## TASK OBJECTIVE
Answer these short questions using the text on the stage-2 cobalt chloride graphite intercalation compound.
(a) At what two temperatures does the compound undergo magnetic phase transitions?
(b) In terms of which model are the observed aging and memory effects discussed?
(c) In the Figure 2 caption, which kind of circles, closed or open, marks the reference curve measured without a stop-wait protocol?

## PASSAGE TO READ
Memory and aging effect in hierarchical spin orderings of the stage-2 $\mathrm{Co}{\mathrm{Cl}}_2$ graphite intercalation compound

Stage-2 $\mathrm{Co}{\mathrm{Cl}}_2$ graphite intercalation compound undergoes two magnetic phase transitions at $T_{cl}$ $(=7.0\mathrm{K})$ and $T_{cu}$ $(=8.9\mathrm{K})$. The aging dynamics of this compound is studied near $T_{cl}$ and $T_{cu}$. The intermediate state between $T_{cl}$ and $T_{cu}$ is characterized by a spin-glass phase extending over ferromagnetic islands. A genuine thermoremnant magnetization (TRM) measurement indicates that the memory of the specific spin configurations imprinted at temperatures between $T_{cl}$ and $T_{cu}$ during the field-cooled (FC) aging protocol can be recalled when the system is reheated at a constant heating rate. The zero-field cooled (ZFC) and TRM magnetization is examined in a series of heating and reheating processes. The magnetization shows both characteristic memory and rejuvenation effects. The time $\left(t\right)$ dependence of the relaxation rate $S_{\mathrm{ZFC}}\left(t\right)=(1∕H)\mathrm{d}{M}_{\mathrm{ZFC}}\left(t\right)∕\mathrm{d}\ln t$ after the ZFC aging protocol with a wait time $t_w$ exhibits peaks at two different characteristic times in the intermediate state between $T_{cl}$ and $T_{cu}$. This result indicates the coexistence of two types of ordered domains. The observed aging and memory effects are discussed in terms of the droplet model.

Figure 1

(Color online) (a) $T$ dependence of $M_{\mathrm{ZFC}}$, $M_{\mathrm{FC}}$, $M_{\mathrm{TRM}}$, and $\Delta M$ $(=M_{\mathrm{FC}}-M_{\mathrm{ZFC}})$ for stage-2 $\mathrm{Co}{\mathrm{Cl}}_2$ GIC. $H=1\mathrm{Oe}$. (b) $T$ dependence of $M_{\mathrm{TRM}}$ at $H_c=1.0$ and $0.15\mathrm{Oe}$ and $\Delta M$ at $H=H_c=1$ and $0.15\mathrm{Oe}$. $T_{cu}=8.9\mathrm{K}$.

Figure 2

(Color online) $T$ dependence of $M_{\mathrm{TRM}}(T;T_s,t_s)$ (closed circles) and of $M_{\mathrm{TRM}}^{\mathrm{ref}}\left(T\right)$ (open circles). $M_{\mathrm{TRM}}(T;T_s,t_s)$ is measured with increasing $T$ at $H=0$ after the FC aging protocol at $H_c=1\mathrm{Oe}$ with a stop-wait at $T_s$ for $t_s=1.0\times {10}^4\mathrm{s}$. $M_{\mathrm{TRM}}^{\mathrm{ref}}$ is measured with increasing $T$ after the FC aging protocol at $H_c=1\mathrm{Oe}$ without such a stop-wait protocol. (a) $T_s=6.6\mathrm{K}$, (b) $7.2\mathrm{K}$, (c) $8.0\mathrm{K}$, and (d) $8.5\mathrm{K}$.

## DATASET SECTION
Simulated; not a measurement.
{"formula": "K2GeAs2", "space_group": "Ibam", "property": "Seebeck coefficient against doping and temperature", "of": {"carriers": "holes"}, "method": {"name": "Boltzmann equation at a constant relaxation time, on r²SCAN's bands with spin–orbit coupling and without rVV10", "program": "The DFT code and BoltzTraP2 26.3.1", "known_error": "In our only tests with gaps over 1 eV in r²SCAN, on three oxides and TiCoSb, whose gaps reach 2.2 eV, it fell short of all 14 measured coefficients, typically by a third."}, "notes": ["BoltzTraP2 interpolated the bands from 333 k-points that symmetry leaves distinct, and misses further points near the edges by about 1 meV.", "Each mass is that of one parabolic band with as many holes and the same conductivity or Seebeck coefficient. Those are of the holes alone, and count the undoped crystal's own among them.", "While one sign of carrier conducts, the coefficient depends on how the relaxation time changes with energy, and not on its length. The second set of values has scattering in proportion to the density of states, which in doped crystals missed measurements by more, nearly always falling short, and sometimes had the wrong sign.", "The highest power factor is sought among the dopings of 10¹⁷ to 10²¹ per cm³ that give the coefficient the carriers' own sign, and leave the Fermi level within 0.5 eV of the gap.", "Doping only moves the Fermi level in the static crystal's bands, which is crude at 10²¹ per cm³. Phonon drag and polarons are left out, and whether the crystal can be so doped or so heated isn't calculated."], "caution": "Some of these results are doubtful; see the notes after them.", "structure": {"cell": {"a": 6.957, "b": 13.291, "c": 6.528}, "sites": [["K", "8j", 0.1662, 0.3575, 0], ["Ge", "4a", 0, 0, 0.25], ["As", "8j", 0.1736, 0.1039, 0]], "relaxed_in": "r²SCAN+rVV10", "starting_structure": "a measured one from the Crystallography Open Database"}, "values": {"net_doping_per_cm3": [1e+18, 1e+19, 1e+20, 1e+21], "seebeck_coefficient_microvolt_per_K": {"300 K": [569, 372, 190, 66], "600 K": [673, 475, 281, 108], "900 K": [536, 524, 330, 144]}, "seebeck_coefficient_with_scattering_by_density_of_states_microvolt_per_K": {"300 K": [497, 301, 121, 50], "600 K": [602, 404, 214, 68], "900 K": [520, 462, 269, 95]}, "seebeck_coefficient_by_axis_microvolt_per_K": {"a": {"300 K": [550, 353, 165, 40], "600 K": [670, 473, 284, 178], "900 K": [236, 574, 392, 236]}, "b": {"300 K": [542, 345, 156, -1], "600 K": [617, 419, 223, 46], "900 K": [327, 473, 282, 118]}, "c": {"300 K": [578, 381, 200, 73], "600 K": [682, 484, 290, 109], "900 K": [600, 526, 330, 138]}}, "conductivity_over_relaxation_time_1e18_per_ohm_m_s": {"300 K": [0.022, 0.22, 2.1, 15], "600 K": [0.017, 0.17, 1.7, 14], "900 K": [0.017, 0.14, 1.4, 12]}, "conductivity_over_relaxation_time_by_axis_1e18_per_ohm_m_s": {"a": {"300 K": [0.0044, 0.044, 0.4, 1.6], "600 K": [0.0029, 0.029, 0.28, 2.1], "900 K": [0.0044, 0.027, 0.27, 2.6]}, "b": {"300 K": [0.013, 0.12, 1.1, 3.7], "600 K": [0.0071, 0.07, 0.64, 3.0], "900 K": [0.0062, 0.044, 0.41, 2.5]}, "c": {"300 K": [0.049, 0.49, 4.7, 41], "600 K": [0.042, 0.42, 4.1, 35], "900 K": [0.042, 0.35, 3.4, 30]}}, "undoped_seebeck_coefficient_microvolt_per_K": {"600 K": -70, "900 K": -94}, "undoped_seebeck_coefficient_with_scattering_by_density_of_states_microvolt_per_K": {"600 K": 68, "900 K": 0}, "undoped_seebeck_coefficient_by_axis_microvolt_per_K": {"a": {"600 K": -812, "900 K": -510}, "b": {"600 K": -421, "900 K": -398}, "c": {"600 K": 259, "900 K": 93}}, "undoped_conductivity_over_relaxation_time_1e18_per_ohm_m_s": {"600 K": 0.00016, "900 K": 0.011}, "undoped_conductivity_over_relaxation_time_by_axis_1e18_per_ohm_m_s": {"a": {"600 K": 8.7e-05, "900 K": 0.0055}, "b": {"600 K": 9.4e-05, "900 K": 0.0058}, "c": {"600 K": 0.0003, "900 K": 0.021}}, "undoped_carriers_of_each_sign_per_cm3": {"600 K": 4400000000000000.0, "900 K": 3.5e+17}, "fermi_level_below_the_valence_band_top_eV": {"300 K": [-0.11, -0.04, 0.03, 0.15], "600 K": [-0.28, -0.16, -0.03, 0.13], "900 K": [-0.47, -0.3, -0.11, 0.1]}, "conductivity_mass_in_electron_masses": {"300 K": [1.3, 1.3, 1.4, 1.8], "600 K": [1.6, 1.6, 1.7, 2.1], "900 K": [2.0, 2.0, 2.0, 2.4]}, "seebeck_mass_in_electron_masses": {"300 K": [1.8, 1.8, 1.9, 2.2], "600 K": [2.0, 2.0, 2.0, 2.0], "900 K": [2.0, 2.0, 2.0, 1.9]}, "highest_power_factor_over_relaxation_time_1e10_W_per_m_K2_s": {"300 K": 8.7, "600 K": 19, "900 K": 25}, "doping_at_that_power_factor_per_cm3": {"300 K": 4e+20, "600 K": 5e+20, "900 K": 7e+20}, "seebeck_coefficient_at_that_power_factor_microvolt_per_K": {"300 K": 112, "600 K": 163, "900 K": 176}, "gap_of_these_bands_eV": 1.13}, "ground_state": {"method": "r²SCAN+rVV10", "program": "dft", "energy_above_hull_meV_per_atom": 0, "magnetic_order": "none"}, "notes_on_the_results": {"notes": ["The undoped crystal's own electrons and holes change the coefficient by 10 μV/K or more up to 10¹⁸ per cm³ at 900 K, and the second set's often at heavier doping and lower temperature too. Those values hang on the gap, and on giving electrons and holes the same relaxation time. r²SCAN usually makes a gap too narrow. HSE06 gives these bands a gap of 1.58 eV.", "The bands have a gap of 1.13 eV, against a gap of 1.13 eV without spin–orbit coupling.", "Within 0.3 eV of their top, the valence bands have maxima at the zone-boundary point k = (0, 1, 0) (one valley), at a point near k = (0, 0, 0.33) (2 valleys, 0.25 eV lower) and at Γ (one valley, 0.29 eV lower). Here k is in the reciprocal axes of the conventional cell. Valleys with a barrier of under 15 meV between them count as one.", "The undoped values hang on the gap, and the coefficient above all on the assumption that electrons and holes have the same relaxation time. At 600 K the two sets disagree even in its sign, so the bands alone don't settle it. At 600 K they hold only for a perfect crystal, since a real one's defects can outnumber so few carriers. At 600 K the coefficient can be tens of μV/K off, since the sums count no state over 18 kT from the Fermi level. At 300 K the gap is too wide for the sums to give them.", "The values without an axis are for grains of all orientations side by side. It can conduct under 5% as well along a as it does at best, so the coefficient there is of little use, and a few carriers of the other sign can set it.", "The remaining notes are on the crystal's structure and ground state.", "At its size, the gap in r²SCAN+rVV10 is typically 20 to 40% too narrow, by our tests, and can be under half the real one."]}, "run_times": {"this_property": ["r²SCAN single point, 2 runs (10 atoms): 6 s (32 k-points) and 16 s (128 k-points) on 4 vCPUs (AMD EPYC).", "r²SCAN single point with band energies, 3 runs (10 atoms, 32 k-points): from 12 s (bands at 17 k-points) to 22 s (bands at 61 k-points) on 4 vCPUs (AMD EPYC), summing to 46 s.", "r²SCAN+SOC single point with band energies, 3 runs (10 atoms, 32 k-points): from 15 s (bands at 30 k-points) to 42 s (bands at 182 k-points) on 16 vCPUs (AMD EPYC), summing to 95 s.", "BoltzTraP2, band interpolation and Boltzmann transport (10 atoms, 6 bands, 333 irreducible k-points): 5 s on 4 vCPUs (AMD EPYC).", "BoltzTraP2, band interpolation and search for valleys (10 atoms, 6 bands, 333 irreducible k-points): 4 s on 4 vCPUs (AMD EPYC).", "Together these used 30 vCPU-minutes."]}}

## TASK RESPONSE
(a) 7.0 K and 8.9 K
(b) The droplet model
(c) Open circles